Modifying dictionary inside a function

Question

I have the following code:

def modify_dict(my_dict):
    my_dict = {'b': 2}
    print(my_dict)


def main():
    my_dict = {'a': 1}
    modify_dict(my_dict)
    print(my_dict)

if __name__ == '__main__':
    main()

and it's output is:

{'b': 2}
{'a': 1}

My question is why are the changes done to the dictionary inside the function aren't being reflected in the main() function?
Also, how can I update the dictionary inside the function so that the changes are reflected outside of the function?

Answer 1

Just change your function to not reassign it (so no = sign on it), but instead modify it. It works because dictionaries are mutables.

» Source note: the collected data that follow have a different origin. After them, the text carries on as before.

These calculated values have been blurred a little, so none is exact.

For a system consisting of a Sc_{Al}-Ge_{Al} pair in wurtzite aluminum nitride (P6_3mc, hexagonal), the approximate hybrid DFT (HSE06) metastable (+/0) CTL above the VBM is 4.7 eV.
Density functional theory with approximate r2SCAN with HSE06 band edges puts the Schottky barrier height for electrons for Cd2SeTe(110) with a Zn overlayer (remark: this method failed a lab check: a barrier's change between two contacts on one III–V crystal; this method failed a lab check: a barrier's change between two nitrides or other such compounds on Si or Ge) at -0.1 eV.
Turning to AlAs0.1875P0.8125/GaAs0.625P0.375 on GaP(110), the approximate HSE06 + spin-orbit coupling valence-band offset (AlAs0.1875P0.8125 minus GaAs0.625P0.375) amounts to -0.99 eV.
Q: What is the approximate HSE06 + spin-orbit coupling valence-band offset (Si0.375Ge0.625 minus Ge) for the Si1−xGex (x = 0.625)/Ge heterojunction, strained to Ge (110)? A: -0.27 eV.
Within the approximate DFT (r2SCAN) approximation, the 3D migration energy E_m (upper bound) for vacancy-assisted diffusion of substitutional antimony on silicon sites in 4H-silicon carbide (q=+1, unpaired electrons: 2) takes the value 6.8 eV.
We consider monolayer SnS2 in contact with Ta(100) (remark: the sheet didn't stay whole), for which the approximate r2SCAN+rVV10 unrelaxed W_sep is about 9.00 J m-2.
Applied to carbon substituted for arsenic at the interface of AlAs grown on GaAs(001) (1.56×10¹⁴ per cm²), approximate DFT (r2SCAN) gives the E(dopant in AlAs) − E(dopant in GaAs) as -0.35 eV.
Estimated energy of the highest-lying transition state in which the impurity atom moves for vacancy-assisted diffusion of substitutional nitrogen on oxygen sites in rhombohedral lanthanum aluminate (q=+1) (approximate DFT (r2SCAN)): 1.00 eV.
Within approximate DFT (r2SCAN), the E_bind ((Cl_{O}-V_{O})^{••} formed from Cl_{O}^{•} + V_{O}^{•}, positive if bound) for Cl on O's site next to a vacancy of O in alpha-Al2O3 (R-3c) comes to -0.35 eV.
Here the Schottky barrier height for holes for a Sr(0001)/YOF(0001) stack (remark: this method failed a lab check: a barrier's change between two metals on one substrate) is given by approximate r2SCAN+rVV10 with HSE06 band edges as 5.5 eV.
What does approximate r2SCAN+rVV10 with HSE06 band edges give for the conduction-band offset (PbO minus Mo0.25W0.75Te2) of 1L-PbO/1L-MoxW1−xTe2 (x = 0.25)? 1.40 eV.
Applied to a H_{i}-P_{Ge} pair in α-germanium, approximate hybrid DFT (HSE06) gives the E_bind (neutral pair from neutral constituents, positive if bound) as 1.2 eV.
For an O_{i}-Nb_{Hf} pair in monoclinic hafnium oxide (P2_1/c, monoclinic), we find the approximate hybrid DFT (HSE06) E_bind (neutral pair from neutral constituents, positive if bound) to be 0.94 eV.
Checked the approximate r2SCAN+rVV10 with HSE06 band edges valence-band offset (HfS2 minus SnS2) for 1L-SnS2/1L-HfS2 (remark: this method failed a lab check: barrier for holes) and got 0.90 eV.
Note that the approximate r2SCAN with HSE06 band edges Schottky barrier height for holes for 3C-SiC(110) with a RhGa overlayer (remark: this method failed its lab check) is about 1.60 eV.
The E_bind (neutral pair from neutral constituents, positive if bound) for a Hf_{Si}-Ge_{Si} pair in α-quartz silica, according to approximate hybrid DFT (HSE06), is about -0.2 eV.
The predicted conduction-band offset (ZnSb minus Sb2Te3) for ZnSb(001) on a Sb2Te3(0001) substrate, using approximate r2SCAN+rVV10 with HSE06 band edges, is about 0.4 eV.
The short answer is that the approximate r2SCAN+rVV10 with HSE06 band edges conduction-band offset (HgF2 minus RbCl) for HgF2(111) on a RbCl(100) substrate is -4.60 eV.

In python, you can update a dict with a dict. So just rewrite your function like this:

def modify_dict(my_dict):
    my_dict.update({'b': 2})
    print(my_dict)

Just got the same problem by using a dictionary to gather output from threads.

Answer 2

This is an interesting question, I will try to give a shot. My major programming language is Java, but I think CPython&JVM are the same in this case.

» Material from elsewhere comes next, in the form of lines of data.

Rough figures, taken from calculations and perturbed at random

{"formula": "4H-SiC", "sg": "P63mc", "case": "Ga_Si-V_Si complex", "xc": "approximate HSE06", "remark": "Ga_Si–v_Si can rearrange into a lower defect", "transition level above valence band (-2/-3) [eV]": 2.5}
{"formula": "polar orthorhombic HfO2", "case": "nearest-neighbor pair of Ta substituting for Hf and Si substituting for Hf", "xc": "approximate HSE06", "+1/-1 level relative to the VBM [eV]": 5.04}
{"formula": "wurtzite AlN", "sg": "P63mc", "case": "H_i defect with a vacancy on the N sublattice as its nearest neighbour", "xc": "approximate HSE06", "position of the 0/-1 level above the VBM [eV]": 4.74}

Rough figures, taken from calculations and perturbed at random

Within approximate HSE06, the Y_Hf substitutional defect and substitutional Ti on the Hf site on neighbouring sites in monoclinic HfO2 is found to have a E_B (neutral) of -0.21 eV.

Hf on Si's site next to interstitial F in alpha-quartz SiO2 (P3221) was studied in approximate HSE06 (remark: Hf_Si–F_i can rearrange into a lower defect; F_i can rearrange into a lower defect), where its charge-conserving binding energy for Hf_Si(0) + F_i(-1) → Hf_Si–F_i(-1) equals 0.65 eV.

Machine-learning estimates, not calculations

Sn diffusing interstitially in zinc-blende aluminium arsenide [#216] (2+ charge state) was studied in surrogate r2SCAN meta-GGA, where its migration barrier equals 1.57 eV. Cr diffusing interstitially in 3C-carborundum [#216] (2+ charge state) was studied in estimated r2SCAN meta-GGA, where its migration barrier equals 3.34 eV.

In program runtime, it got stack and heap, the stack is used on method call context storage and the heap is for global objects storage.

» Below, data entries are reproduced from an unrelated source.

Estimates for ideal, clean interfaces

| compound | functional | remark | work of separation [J/m²] |
|---|---|---|---|
| Rb2Se(110) [Fm-3m]/Sc2Se3(001) [Fddd] | ML-r2SCAN+rVV10 | - | 0.68 |
| CdCN2(01-12) [R-3m]/AlO2H(100) [Pnma] | ML-r2SCAN+rVV10 | - | 0.48 |
| YCuO2(11-22) [P6_3/mmc]/InN(11-20) [P6_3mc] | ML-r2SCAN+rVV10 | - | 1.96 |
| SrSn(010) [Cmcm]/AlTi4N3(0001) [P6_3/mmc] | ML-r2SCAN+rVV10 | - | 1.83 |
| PdCoO2(0001) [R-3m]/MgNb2O6(010) [Pbcn] | ML-r2SCAN+rVV10 | this method failed a lab check: work of separation | 2.08 |
| Ta2B(101) [I4/mcm]/PdHg(110) [P4/mmm] | ML-r2SCAN+rVV10 | - | 3.19 |
| PtAl(111) [P2_13]/Sc2O2S(0001) [P6_3/mmc] | ML-r2SCAN+rVV10 | this method failed a lab check: work of separation | 1.16 |
| Ir2P(111) [Fm-3m]/Ba2ZnBi2(110) [Ibam] | ML-r2SCAN+rVV10 | this method failed a lab check: work of separation | 1.65 |
| Pm-3m ScAl3(110) on Fddd Sc2S3(001) | ML-r2SCAN+rVV10 | this method failed a lab check: work of separation | 1.21 |
| Fm-3m ScSb(100) on Pnnm CaBr2(100) | ML-r2SCAN+rVV10 | this method failed a lab check: work of separation | 0.46 |
| F-43m InSb(110) on C2/m HgCdO2(100) | ML-r2SCAN+rVV10 | - | 0.81 |
| Fe3Si(100) [Fm-3m]/Cr2AlC(0001) [P6_3/mmc] | ML-r2SCAN+rVV10 | - | 5.22 |
| SrSn(001) [Cmcm]/Ir(110) [Fm-3m] | ML-r2SCAN+rVV10 | - | 2.98 |
| P-3m1 ZrTe2(0001) on Im-3m Ra(100) | ML-r2SCAN+rVV10 | - | 0.96 |
| TiN(100) [Fm-3m]/HgCdTe2(001) [P-4m2] [zincblende (100)] | ML-r2SCAN+rVV10 | this method failed a lab check: work of separation | 0.65 |
| FeB(110) [Pnma]/MoP(10-11) [P-6m2] | ML-r2SCAN+rVV10 | - | 3.55 |
| Ti5Al2C3(0001) [R-3m]/Tm(10-11) [P6_3/mmc] | ML-r2SCAN+rVV10 | - | 3.03 |
| SrMg2N2(0001) [P-3m1]/CuInO2(01-12) [R-3m] | ML-r2SCAN+rVV10 | - | 1.16 |
| MoP(10-10) [P-6m2]/MgSe2(110) [Pa-3] | ML-r2SCAN+rVV10 | this method failed a lab check: work of separation | 1.01 |
| 4H SiC(11-20)/GdScO3(110) [Pnma] | ML-r2SCAN+rVV10 | - | 2.63 |
| Ta(110) [Im-3m]/PbTiO3(100) [P4mm] | ML-r2SCAN+rVV10 | this method failed a lab check: work of separation | 2.61 |
| Fe2B(101) [I4/mcm]/V3Ge(111) [Pm-3n] | ML-r2SCAN+rVV10 | - | 4.51 |
| Mg2Sn(111) [Fm-3m]/GaAs(111)A [F-43m] | ML-r2SCAN+rVV10 | - | 1.08 |
| Co2MnGe(110) [Fm-3m]/CaSnO3(10-14) [R-3] | ML-r2SCAN+rVV10 | this method failed a lab check: work of separation | 1.85 |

ok, then, use you code as example

step 1.

my_dict = {'a': 1}

it will create a dict(1) {'a': 1} in heap, and then my_dict is reference to the memory address of the dict(1), it means my_dict now is point to an memory address, but not the {'a': 1} itself.

step 2.

my_dict = modify_dict()

ok, then we call modify_dict function inside main function, the program will put context of main function into a stack(stack1), and the go into function modify_dict with my_dict as argument, now, the program will create a new stack for function modify_dict, and make a copy of arguments, this means my_dict argument now is a reference copy (point to the dict(1) in heap, got the same value as my_dict variable in main, but it's a copy). (indeed, the question has been answer here)

step 3:

my_dict = {'b': 2}

my_dict (a reference point to dict(1) in the heap) now is assign to a new dict(2) in heap, remember my_dict now is not the same with my_dict in main, they are point to two different dict in the heap.

step 4:

program return back to main function, program will pull things from stack, my_dict now is point to dict(1), and dict(1) is not modify in function modify_dict

Sorry for my poor english ：）

Answer 3

Just return the new dictionnary and assign this return value to the my_dict in your main() function.

def modify_dict():
    my_dict = {'b': 2}
    print(my_dict)    
    return my_dict

def main():
    my_dict = {'a': 1}
    my_dict = modify_dict()
    print(my_dict)

if __name__ == '__main__':
    main()

The output should be :

{'b': 2}
{'b': 2}

A simpler way would be to direcly return {'b' : 2} without even making a local my_dict variable, like this :

def modify_dict():
    return {'b' : 2}

And this would be basically the same that direcly assign the new value {'b' : 2} to your variable (my_dict = {'b' : 2}), you don't even need a function for that unless if the new value of your dictionnary depends of its previous value.

why isn't the my_dict variable inside main() function modified?

When you pass a variable to a function, the function doesn't use it directly. It only uses a copy of this variable, a new variable that exists only in the function.

So, in a way you have two my_dict variables in your case : - The one inside your modify_dict() function. - And the one inside your main() function.

When editing my_dict in your modify_dict() function, you don't edit the one from the main() function, just a copy of it.

Answer 4

The my_dict parameter of modify_dict is a local variable to your function. It contains a reference to your dictionary, but it itself is simply a local variable. If you reach in and modify the dictionary it points to, that would work. For example:

def modify_dict(my_dict):
    my_dict['b'] = 2
    print(my_dict)

Will add to your dictionary. In effect, you are simply assigning a new dictionary to a local variable called my_dict in your function.

As @vmonteco suggests, the best way to achieve this is to simply return the new dictionary from your function and assign the return value.